Conventional wisdom suggests that the Afghan republic fell because societal values were incompatible with democracy and the country was simply ungovernable. This article traces the state's collapse to the highly centralized political institutions imposed after the 2001 U.S. invasion. Instead of offering citizens an opportunity to oversee their government in a meaningful way, Kabul-centric institutions—holdovers from the country's authoritarian past—undermined citizen trust in government. Flooded with vast amounts of foreign aid, the post-2001 system fostered corruption. After twenty years, Afghans were unwilling to fight for a distant government that did not treat them with dignity.

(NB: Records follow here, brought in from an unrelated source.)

Calculated properties

Formula & Symmetry & Theory & Result \\
\hline
CrSbI6 & C2, no. 5 & r2SCAN+U+rVV10 & mean Bader charge (Cr) 1.26 e; mean Bader charge (Sb) 1.05 e; mean Bader charge (I) -0.38 e \\
Sm2KSb3Se8 & Pnma, no. 62 & r2SCAN+rVV10 & mean Bader charge (K) 0.81 e; mean Bader charge (Sm) 1.86 e; mean Bader charge (Sb) 1.02 e; mean Bader charge (Se) -0.95 e \\
RuCu2O5 & C2/m, no. 12 & r2SCAN+U & mean Bader charge (Cu) 1.25 e; mean Bader charge (Ru) 2.13 e; mean Bader charge (O) -0.93 e \\
Sn4ZnNi15 & P4/mmm, no. 123 & r2SCAN & mean Bader charge (Ni) -0.17 e; mean Bader charge (Zn) 0.31 e; mean Bader charge (Sn) 0.58 e \\
RhBaNaH6 & F-43m, no. 216 & r2SCAN & mean Bader charge (Na) 0.87 e; mean Bader charge (Ba) 1.48 e; mean Bader charge (Rh) 0.08 e; mean Bader charge (H) -0.41 e \\
C3H12GaP & P21/m & r2SCAN+rVV10 & mean Bader charge (Ga) 1.02 e; mean Bader charge (C) -0.71 e; mean Bader charge (P) 1.79 e; mean Bader charge (H) -0.06 e \\
Rh2LaCaN2 & P-4m2, no. 115 & r2SCAN & mean Bader charge (Ca) 1.46 e; mean Bader charge (La) 1.72 e; mean Bader charge (Rh) -0.22 e; mean Bader charge (N) -1.37 e \\
Zn5AuNi6 & P2/m, no. 10 & r2SCAN & mean Bader charge (Ni) -0.12 e; mean Bader charge (Au) -0.65 e; mean Bader charge (Zn) 0.28 e \\
CrNb2Si2 & P4/mbm, no. 127 & r2SCAN & mean Bader charge (Nb) 0.86 e; mean Bader charge (Cr) 0.50 e; mean Bader charge (Si) -1.11 e \\
BeSrKCl5 & C2/c, no. 15 & r2SCAN+rVV10 & mean Bader charge (K) 0.88 e; mean Bader charge (Sr) 1.63 e; mean Bader charge (Be) 1.73 e; mean Bader charge (Cl) -0.85 e \\
Sc2MnGe2 & P4/mbm & r2SCAN & mean Bader charge (Sc) 1.50 e; mean Bader charge (Mn) 0.04 e; mean Bader charge (Ge) -1.52 e \\
Pt2Pd3Ca & P6/mmm, no. 191 & r2SCAN & mean Bader charge (Ca) 1.49 e; mean Bader charge (Pd) -0.15 e; mean Bader charge (Pt) -0.52 e \\
Ir6Co5V & Immm, no. 71 & r2SCAN & mean Bader charge (V) 1.35 e; mean Bader charge (Co) 0.43 e; mean Bader charge (Ir) -0.58 e \\
Ca3Ge2N2 & P21/m & r2SCAN & mean Bader charge (Ca) 1.43 e; mean Bader charge (Ge) -0.33 e; mean Bader charge (N) -1.83 e \\
AlP2O6F & C2/c, no. 15 & r2SCAN & mean Bader charge (Al) 2.65 e; mean Bader charge (P) 3.92 e; mean Bader charge (O) -1.60 e; mean Bader charge (F) -0.90 e \\
C14H14N4O3 & P-1, no. 2 & r2SCAN+rVV10 & mean Bader charge (C) 0.14 e; mean Bader charge (H) 0.09 e; mean Bader charge (O) -0.72 e; mean Bader charge (N) -0.27 e \\
ThRa2O4 & Pbam, no. 55 & r2SCAN & mean Bader charge (Ra) 1.56 e; mean Bader charge (Th) 2.66 e; mean Bader charge (O) -1.45 e \\
AgCSO3F3 & R-3, no. 148 & r2SCAN+rVV10 & mean Bader charge (Ag) 0.76 e; mean Bader charge (C) 1.91 e; mean Bader charge (S) 3.41 e; mean Bader charge (O) -1.37 e; mean Bader charge (F) -0.66 e \\
Hf3Zr2Pt2 & C2/m & r2SCAN & mean Bader charge (Hf) 0.94 e; mean Bader charge (Zr) 1.09 e; mean Bader charge (Pt) -2.50 e \\
Hf2BaF11 & Ibam, no. 72 & r2SCAN & mean Bader charge (Ba) 1.79 e; mean Bader charge (Hf) 2.94 e; mean Bader charge (F) -0.70 e \\
FeCoNiO4 & Imma, no. 74 & r2SCAN+U & mean Bader charge (Ni) 1.34 e; mean Bader charge (Co) 1.54 e; mean Bader charge (Fe) 1.80 e; mean Bader charge (O) -1.17 e \\
AgY4SeS2 & P2/m, no. 10 & r2SCAN & mean Bader charge (Ag) -1.79 e; mean Bader charge (Y) 1.71 e; mean Bader charge (Se) -1.61 e; mean Bader charge (S) -1.71 e \\
PtRh12Fe3 & P4/mmm, no. 123 & r2SCAN & mean Bader charge (Fe) 0.78 e; mean Bader charge (Rh) -0.17 e; mean Bader charge (Pt) -0.30 e \\
InPt7Ge2 & I4/mmm, no. 139 & r2SCAN & mean Bader charge (Pt) -0.41 e; mean Bader charge (In) 1.16 e; mean Bader charge (Ge) 0.86 e \\
Tc4ThGe2 & Cmmm, no. 65 & r2SCAN & mean Bader charge (Th) 1.81 e; mean Bader charge (Tc) -0.09 e; mean Bader charge (Ge) -0.73 e \\
Cu5Pd6W & Cmmm, no. 65 & r2SCAN & mean Bader charge (W) 1.15 e; mean Bader charge (Pd) -0.35 e; mean Bader charge (Cu) 0.19 e \\
Ba5La3Te8 & R-3m & r2SCAN+rVV10 & mean Bader charge (Ba) 1.32 e; mean Bader charge (La) 1.63 e; mean Bader charge (Te) -1.43 e \\
AlRh5Fe2 & Pbam, no. 55 & r2SCAN & mean Bader charge (Fe) 0.75 e; mean Bader charge (Rh) -0.71 e; mean Bader charge (Al) 2.07 e \\
ZnBi2Ba3O9 & P-3m1, no. 164 & r2SCAN & mean Bader charge (Ba) 1.60 e; mean Bader charge (Bi) 2.54 e; mean Bader charge (Zn) 1.44 e; mean Bader charge (O) -1.26 e \\
AgCu4P3O12 & C2/c, no. 15 & r2SCAN+U & mean Bader charge (Ag) 0.75 e; mean Bader charge (Cu) 1.32 e; mean Bader charge (P) 3.87 e; mean Bader charge (O) -1.47 e \\
In3PdCa2 & Pmm2, no. 25 & r2SCAN & mean Bader charge (Ca) 1.37 e; mean Bader charge (Pd) -1.10 e; mean Bader charge (In) -0.55 e \\
AlGa2Pd4Y & R-3m, no. 166 & r2SCAN & mean Bader charge (Y) 1.79 e; mean Bader charge (Pd) -1.11 e; mean Bader charge (Ga) 0.35 e; mean Bader charge (Al) 1.92 e \\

The Islamic Republic of Afghanistan ended on 15 August 2021. That afternoon, President Ashraf Ghani fled the capital city by helicopter to neighboring Uzbekistan. Just days earlier, he had sworn never to leave and said that he would die before abandoning his people. With Ghani gone, the Taliban offensive, which had captured dozens of provincial capitals in the preceding weeks, easily entered Kabul. Within hours, the insurgents sat comfortably at Ghani's desk.

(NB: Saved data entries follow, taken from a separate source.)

Task: estimate the r2SCAN result for AgCuHgS4Si (#82).
Answer: transverse sound velocity v_t of the polycrystalline aggregate 2.048 km/s and elastic Debye temperature θ_D 250.0 K

Q: What does PBEsol give for the (11-20) surface of RhAl3 (P63/mmc) (8.5 Å film)?
A: The electronic DOS in a window of about ±0.2 eV centered on the Fermi energy is 0.333 states/eV per atom.

Task: estimate the r2SCAN-L result for a neutral missing Hg atom (next to 3 Se and 1 Te) in HgSeTeZn (#160) (32-atom cell, from the pure elements) (remark: doubtful: it includes the strain energy of another functional's geometry).
Answer: energy of formation 1.58 eV

Task: estimate the r2SCAN+D3(BJ) result for Sc2TeSe (R-3m).
Answer: theoretical VBM–CBM gap 0.00 eV

Task: estimate the r2SCAN result for the (101) surface plane of Ca4PSn (#123) (8.2 Å film).
Answer: surface energy per unit area 0.52 J m⁻²

Q: What does TM give for Mn substituting for Sn in rutile SnO2 (P42/mnm) (1 in 8)?
A: The total magnetization of the cell is 3 μB and the largest on-site spin moment is 2.750 μB.

Q: What does r2SCAN+D3(BJ)-ATM give for the (101) surface of Sc2HfIn3 (P4/mmm) (6.1 Å film)?
A: The electronic DOS in a window of about ±0.2 eV centered on the Fermi energy is 0.846 states/eV per atom.

Task: estimate the HSE06 result for BaTiH4 (R-3m) (remark: doubtful: the cell's symmetry or starting geometry may have kept it from a lower structure).
Answer: electronic DOS in a window of about ±0.4 eV centered on the Fermi energy 0.304 states/eV per atom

Why did the Afghan republic collapse so completely and so quickly, spurring tens of thousands of desperate people to run to the Kabul airport in hopes of escaping the Taliban's harsh rule and potential retribution? Conventional wisdom says that the U.S.-backed republic fell because the country's government and society were hopelessly corrupt, and its values were incompatible with democracy. In other words, Afghanistan was ungovernable and would always be a lost cause for the outside world—a graveyard of empires.